Earlier this year, Ford launched its Lincoln brand in China. The entry is quite late given that rival luxury car brands such as GM’s Buick and VAG’s Audi have been selling tons of cars in China for years now.
But a late entry has allowed Lincoln to take its time and discover ways to most effectively sell its vehicles in the world’s largest car market. And recently, Lincoln was nice enough to share its learnings regarding the difference between the ways luxury cars are sold in America compared to China; we will summarize them here.
The Lincoln Way
Lincoln created a unique experience for its Chinese customers that it calls The Lincoln Way. The experience focuses on a luxurious dealership facility, a personalized experience, and transparency.
Lincoln dealerships in China feature a living room-like atmosphere, complete with elaborate selections of tea, interactive LED screens, and a lounge that allows customers to watch as their car is being serviced. Those who would rather not wait in the store can access, via a smartphone, tablet, or computer, a live video stream of their vehicle being worked on.
Enabling customers to watch along as their vehicle is being worked on is new to the industry, having arisen as a result of the brand learning that customers in China are surprisingly distrustful of dealer service operations.
“We’re getting input from all our Chinese customers and making sure all their needs are met,” said Lincoln President Kumar Galhotra. “All of those little things have really resonated with the Chinese customers very, very well.”
The tea selection accounts for the luxurious experience category, while being able to watch the vehicle being serviced ticks the transparency box.
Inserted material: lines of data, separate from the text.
r²SCAN+U run on FeLa2NiO6 [Pmma] (remark: the magnetic order is undecided) finished: maximum on-site magnetic moment = 3.75 μ_B, μ0M = 0.59 T, modulus of the electron spin polarization P(EF) = 100 %, E(lowest non-FM order) − E(FM) = 4 meV per magnetic atom
PBE run on cubic NiO finished: average volume per atom = 9.2 A^3/atom; vs lab value: volume 9.11 Å³/atom (diffraction)
r²SCAN+D4 run on As2I4·H2O [P1] finished: density = 4.03 g cm⁻³, ΔE vs. competing phases = 58 meV per atom
r2SCAN run on B4IrW [Pmmn], treated as non-magnetic finished: density = 12.44 g cm⁻³, E_coh = 6.91 eV/atom, N(EF) = 0.31 per eV per atom
HSE06 run on Ga2H7Na [R-3c] finished: calculated bandgap energy = 5.39 eV
r²SCAN+U run on CoKMn2O6 [C2/m] finished: formation energy per atom = -1.81 eV/atom
PBEsol+DMFT at 600 K, paramagnetic run on FeNiO5P [C2/c], double counting: following, kelvin: 600 finished: energy gap from paramagnetic DMFT = 4.4 eV, max. long-lived local moment mz (DMFT, PM phase) = 4.7 μ_B, largest single-axis instantaneous local moment from dynamical mean-field theory = 4.77 μ_B
PBE run on FeCoP [P4/nmm] finished: net magnetization = 0.64 μ_B/atom
r²SCAN+rVV10 run on Cl2H2O4S [Cm] finished: density = 2.19 g cm⁻³, ΔE vs. competing phases = 140 meV per atom, E_coh = 3.28 eV/atom
r²SCAN+U run on CrO6Pt2 [C2/m] (remark: the magnetic order is undecided) finished: maximum on-site magnetic moment = 2.09 μ_B, μ0M = 0.24 T, modulus of the electron spin polarization P(EF) = 86 %, E(lowest non-FM order) − E(FM) = 1 meV per magnetic atom
r2SCAN run on CuSi2P3 [Cmc21], no spin finished: density = 3.30 g cm⁻³, E_coh = 4.16 eV/atom
HSE06 run on Au3Cs3P2 [R-3m] finished: calculated bandgap energy = 1.80 eV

Speaking of service, every Lincoln vehicle sold in China is equipped with a device that notifies the dealership when the vehicle is on the way there.
This enables dealers to better prepare for the customer’s arrival by puling up their information and history, thereby empowering dealers to create a superior, customized experience for owners.
But Lincoln’s unique approach to the Chinese market isn’t limited to its dealer experience. The cars are slightly unique, as well.
For instance, the brand removes the new car smell from its vehicles, since new car buyers in China do not like the scent. The preference is a polar opposite from that of American consumers, who admire the new car scent.
In addition, back seat room and comfort are vital to Chinese customers — much more so than it is to American buyers. As such, the automaker has modified its vehicles to add extra padding and contour to the rear seats.
”The experiences are different, expectations are different between U.S. and China”, Lincoln’s Galhotra summarizes. “Going to a Lincoln dealership is an experience; people bring their whole family. That has to be tailored to that culture.”
U.S. Lincoln sales grew 16 percent in 2014 to 94,474 units — its best since 2008. Currently, Lincoln has nine dealerships in China. Though it hasn’t released sales figures, Galhotra says that initial sales are better than anticipated, and plans to open 16 more Chinese stores in 2015 on a projected 60 by the end of 2016.